TASK REQUIREMENTS —
Please keep to the lines below from the one with "GeSiO4 in P6_3, (0001)" through the one with "PbSnO2 in P4mm, under", and restate them word for word, ends included.

AVAILABLE DATA —
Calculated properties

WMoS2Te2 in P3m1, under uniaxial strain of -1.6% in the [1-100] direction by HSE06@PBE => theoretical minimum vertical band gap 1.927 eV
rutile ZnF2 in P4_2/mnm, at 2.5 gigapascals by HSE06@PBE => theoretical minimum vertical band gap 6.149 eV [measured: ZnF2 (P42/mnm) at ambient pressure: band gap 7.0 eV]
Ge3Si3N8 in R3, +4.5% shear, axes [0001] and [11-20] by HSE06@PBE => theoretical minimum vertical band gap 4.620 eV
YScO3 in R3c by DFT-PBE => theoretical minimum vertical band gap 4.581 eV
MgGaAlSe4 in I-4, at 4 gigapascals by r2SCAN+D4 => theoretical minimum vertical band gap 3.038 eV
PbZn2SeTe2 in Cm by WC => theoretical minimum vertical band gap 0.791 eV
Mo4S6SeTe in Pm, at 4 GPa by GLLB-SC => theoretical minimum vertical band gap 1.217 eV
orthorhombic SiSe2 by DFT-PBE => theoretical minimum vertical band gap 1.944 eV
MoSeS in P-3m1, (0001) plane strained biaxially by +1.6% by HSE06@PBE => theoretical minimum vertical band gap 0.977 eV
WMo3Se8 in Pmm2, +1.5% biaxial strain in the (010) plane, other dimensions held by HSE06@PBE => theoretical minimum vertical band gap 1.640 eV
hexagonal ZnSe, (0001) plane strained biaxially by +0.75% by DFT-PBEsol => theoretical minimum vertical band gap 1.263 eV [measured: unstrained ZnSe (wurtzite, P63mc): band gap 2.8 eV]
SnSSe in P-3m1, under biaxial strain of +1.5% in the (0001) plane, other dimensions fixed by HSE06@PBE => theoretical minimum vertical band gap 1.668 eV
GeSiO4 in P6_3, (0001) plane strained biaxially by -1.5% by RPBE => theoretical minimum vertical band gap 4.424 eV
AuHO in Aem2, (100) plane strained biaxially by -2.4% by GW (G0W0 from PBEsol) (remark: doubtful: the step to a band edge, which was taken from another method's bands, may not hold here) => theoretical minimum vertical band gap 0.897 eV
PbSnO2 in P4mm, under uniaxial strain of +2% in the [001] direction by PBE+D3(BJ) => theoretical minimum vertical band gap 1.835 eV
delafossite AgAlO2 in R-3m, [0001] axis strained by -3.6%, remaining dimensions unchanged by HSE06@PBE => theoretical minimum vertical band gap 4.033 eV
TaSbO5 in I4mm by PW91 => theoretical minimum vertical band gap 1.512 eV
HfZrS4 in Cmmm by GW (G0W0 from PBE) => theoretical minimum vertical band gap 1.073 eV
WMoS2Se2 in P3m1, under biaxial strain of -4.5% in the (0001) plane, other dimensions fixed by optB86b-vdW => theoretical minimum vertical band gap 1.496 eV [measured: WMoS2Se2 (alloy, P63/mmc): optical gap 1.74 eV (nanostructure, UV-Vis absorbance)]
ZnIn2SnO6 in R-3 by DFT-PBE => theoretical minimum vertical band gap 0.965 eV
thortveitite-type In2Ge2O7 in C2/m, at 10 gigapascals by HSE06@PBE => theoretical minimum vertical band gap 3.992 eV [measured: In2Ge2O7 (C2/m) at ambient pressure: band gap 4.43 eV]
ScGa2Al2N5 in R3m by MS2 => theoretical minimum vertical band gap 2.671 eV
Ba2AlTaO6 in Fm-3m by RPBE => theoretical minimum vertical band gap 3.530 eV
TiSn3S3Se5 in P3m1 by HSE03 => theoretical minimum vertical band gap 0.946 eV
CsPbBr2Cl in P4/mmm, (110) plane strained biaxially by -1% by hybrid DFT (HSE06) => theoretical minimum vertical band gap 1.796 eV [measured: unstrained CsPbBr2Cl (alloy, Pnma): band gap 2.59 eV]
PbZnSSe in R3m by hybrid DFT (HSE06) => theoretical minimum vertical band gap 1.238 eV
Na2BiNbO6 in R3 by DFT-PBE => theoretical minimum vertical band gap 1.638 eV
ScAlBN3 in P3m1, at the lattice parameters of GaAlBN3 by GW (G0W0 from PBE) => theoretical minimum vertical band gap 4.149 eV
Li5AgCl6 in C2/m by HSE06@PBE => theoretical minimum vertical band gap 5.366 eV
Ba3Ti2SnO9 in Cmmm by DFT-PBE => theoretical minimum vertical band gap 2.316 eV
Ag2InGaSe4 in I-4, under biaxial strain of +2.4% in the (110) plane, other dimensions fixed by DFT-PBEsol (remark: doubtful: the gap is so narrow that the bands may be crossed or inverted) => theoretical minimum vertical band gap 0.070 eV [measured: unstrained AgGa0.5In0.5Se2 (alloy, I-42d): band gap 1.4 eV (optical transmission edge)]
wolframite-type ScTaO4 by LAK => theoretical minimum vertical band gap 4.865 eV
* * *
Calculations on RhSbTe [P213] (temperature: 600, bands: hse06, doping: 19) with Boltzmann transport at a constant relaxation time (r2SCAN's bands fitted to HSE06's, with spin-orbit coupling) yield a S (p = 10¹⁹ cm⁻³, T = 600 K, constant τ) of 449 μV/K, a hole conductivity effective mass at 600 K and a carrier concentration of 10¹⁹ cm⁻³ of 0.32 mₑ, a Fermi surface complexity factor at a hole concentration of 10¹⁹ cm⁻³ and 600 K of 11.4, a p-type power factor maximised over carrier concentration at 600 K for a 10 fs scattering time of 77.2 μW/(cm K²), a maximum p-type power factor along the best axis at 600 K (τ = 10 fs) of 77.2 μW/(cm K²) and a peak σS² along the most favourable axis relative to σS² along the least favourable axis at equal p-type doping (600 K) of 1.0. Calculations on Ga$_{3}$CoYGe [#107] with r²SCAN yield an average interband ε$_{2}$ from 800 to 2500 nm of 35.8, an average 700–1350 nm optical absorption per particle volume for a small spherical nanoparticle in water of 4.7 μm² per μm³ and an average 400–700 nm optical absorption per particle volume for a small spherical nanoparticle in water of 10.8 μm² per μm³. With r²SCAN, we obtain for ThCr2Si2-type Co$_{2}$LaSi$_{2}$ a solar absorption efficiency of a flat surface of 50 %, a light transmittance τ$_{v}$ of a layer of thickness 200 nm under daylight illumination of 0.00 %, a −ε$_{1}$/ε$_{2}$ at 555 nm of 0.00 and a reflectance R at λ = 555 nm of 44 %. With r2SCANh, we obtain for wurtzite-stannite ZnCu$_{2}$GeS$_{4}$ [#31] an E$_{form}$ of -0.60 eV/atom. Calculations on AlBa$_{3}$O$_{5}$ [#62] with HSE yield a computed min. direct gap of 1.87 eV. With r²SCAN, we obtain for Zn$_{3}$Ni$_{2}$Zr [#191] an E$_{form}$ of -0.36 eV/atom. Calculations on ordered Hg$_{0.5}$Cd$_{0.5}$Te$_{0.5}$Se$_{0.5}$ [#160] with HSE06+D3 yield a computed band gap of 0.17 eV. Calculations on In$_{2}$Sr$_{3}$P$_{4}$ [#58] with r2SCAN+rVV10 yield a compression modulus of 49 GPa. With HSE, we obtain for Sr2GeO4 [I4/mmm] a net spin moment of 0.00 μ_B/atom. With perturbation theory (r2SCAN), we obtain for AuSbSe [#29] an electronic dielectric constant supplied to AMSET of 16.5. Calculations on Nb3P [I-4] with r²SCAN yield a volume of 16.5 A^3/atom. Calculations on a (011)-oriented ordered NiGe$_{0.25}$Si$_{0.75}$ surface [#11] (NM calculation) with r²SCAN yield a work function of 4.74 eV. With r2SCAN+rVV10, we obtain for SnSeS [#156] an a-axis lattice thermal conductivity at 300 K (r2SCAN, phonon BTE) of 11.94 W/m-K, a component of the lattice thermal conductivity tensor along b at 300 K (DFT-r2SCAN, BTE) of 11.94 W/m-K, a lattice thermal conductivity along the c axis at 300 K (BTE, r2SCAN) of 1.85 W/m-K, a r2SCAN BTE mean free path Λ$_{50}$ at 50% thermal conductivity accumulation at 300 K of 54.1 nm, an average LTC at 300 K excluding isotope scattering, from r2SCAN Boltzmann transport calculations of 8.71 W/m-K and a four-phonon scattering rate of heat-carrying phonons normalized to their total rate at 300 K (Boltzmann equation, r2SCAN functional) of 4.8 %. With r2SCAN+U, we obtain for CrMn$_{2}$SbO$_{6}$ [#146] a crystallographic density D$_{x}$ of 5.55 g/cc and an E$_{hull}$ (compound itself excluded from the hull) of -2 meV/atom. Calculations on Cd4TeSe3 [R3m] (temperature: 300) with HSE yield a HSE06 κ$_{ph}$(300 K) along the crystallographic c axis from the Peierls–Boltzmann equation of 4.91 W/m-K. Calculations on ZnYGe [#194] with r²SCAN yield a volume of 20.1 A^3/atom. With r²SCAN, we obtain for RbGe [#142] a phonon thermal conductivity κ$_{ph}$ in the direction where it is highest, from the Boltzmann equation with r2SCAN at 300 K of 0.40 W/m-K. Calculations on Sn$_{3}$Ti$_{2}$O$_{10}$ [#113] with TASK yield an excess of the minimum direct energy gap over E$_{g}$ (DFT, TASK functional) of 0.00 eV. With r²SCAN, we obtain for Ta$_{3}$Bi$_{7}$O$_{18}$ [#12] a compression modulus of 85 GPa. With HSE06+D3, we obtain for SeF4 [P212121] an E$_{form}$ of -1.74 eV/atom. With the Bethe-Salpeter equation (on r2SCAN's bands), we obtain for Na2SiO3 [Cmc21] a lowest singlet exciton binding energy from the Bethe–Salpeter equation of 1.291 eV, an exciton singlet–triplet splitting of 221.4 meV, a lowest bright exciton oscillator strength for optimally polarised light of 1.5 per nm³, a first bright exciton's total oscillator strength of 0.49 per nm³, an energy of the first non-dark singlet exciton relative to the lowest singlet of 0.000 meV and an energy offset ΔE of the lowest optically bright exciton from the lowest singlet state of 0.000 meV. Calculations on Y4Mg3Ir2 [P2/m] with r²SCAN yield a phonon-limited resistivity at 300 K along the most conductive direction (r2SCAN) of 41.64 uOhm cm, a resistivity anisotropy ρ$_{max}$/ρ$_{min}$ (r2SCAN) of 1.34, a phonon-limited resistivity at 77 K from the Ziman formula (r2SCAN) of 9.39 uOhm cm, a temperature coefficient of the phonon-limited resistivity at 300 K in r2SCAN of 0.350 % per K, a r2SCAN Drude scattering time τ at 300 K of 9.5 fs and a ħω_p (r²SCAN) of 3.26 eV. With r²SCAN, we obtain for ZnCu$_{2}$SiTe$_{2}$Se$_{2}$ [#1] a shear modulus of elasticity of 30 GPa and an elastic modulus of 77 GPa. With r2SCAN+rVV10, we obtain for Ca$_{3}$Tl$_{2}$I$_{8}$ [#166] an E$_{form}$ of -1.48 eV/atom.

RESPONSE TO THIS EXERCISE —
GeSiO4 in P6_3, (0001) plane strained biaxially by -1.5% by RPBE => theoretical minimum vertical band gap 4.424 eV
AuHO in Aem2, (100) plane strained biaxially by -2.4% by GW (G0W0 from PBEsol) (remark: doubtful: the step to a band edge, which was taken from another method's bands, may not hold here) => theoretical minimum vertical band gap 0.897 eV
PbSnO2 in P4mm, under uniaxial strain of +2% in the [001] direction by PBE+D3(BJ) => theoretical minimum vertical band gap 1.835 eV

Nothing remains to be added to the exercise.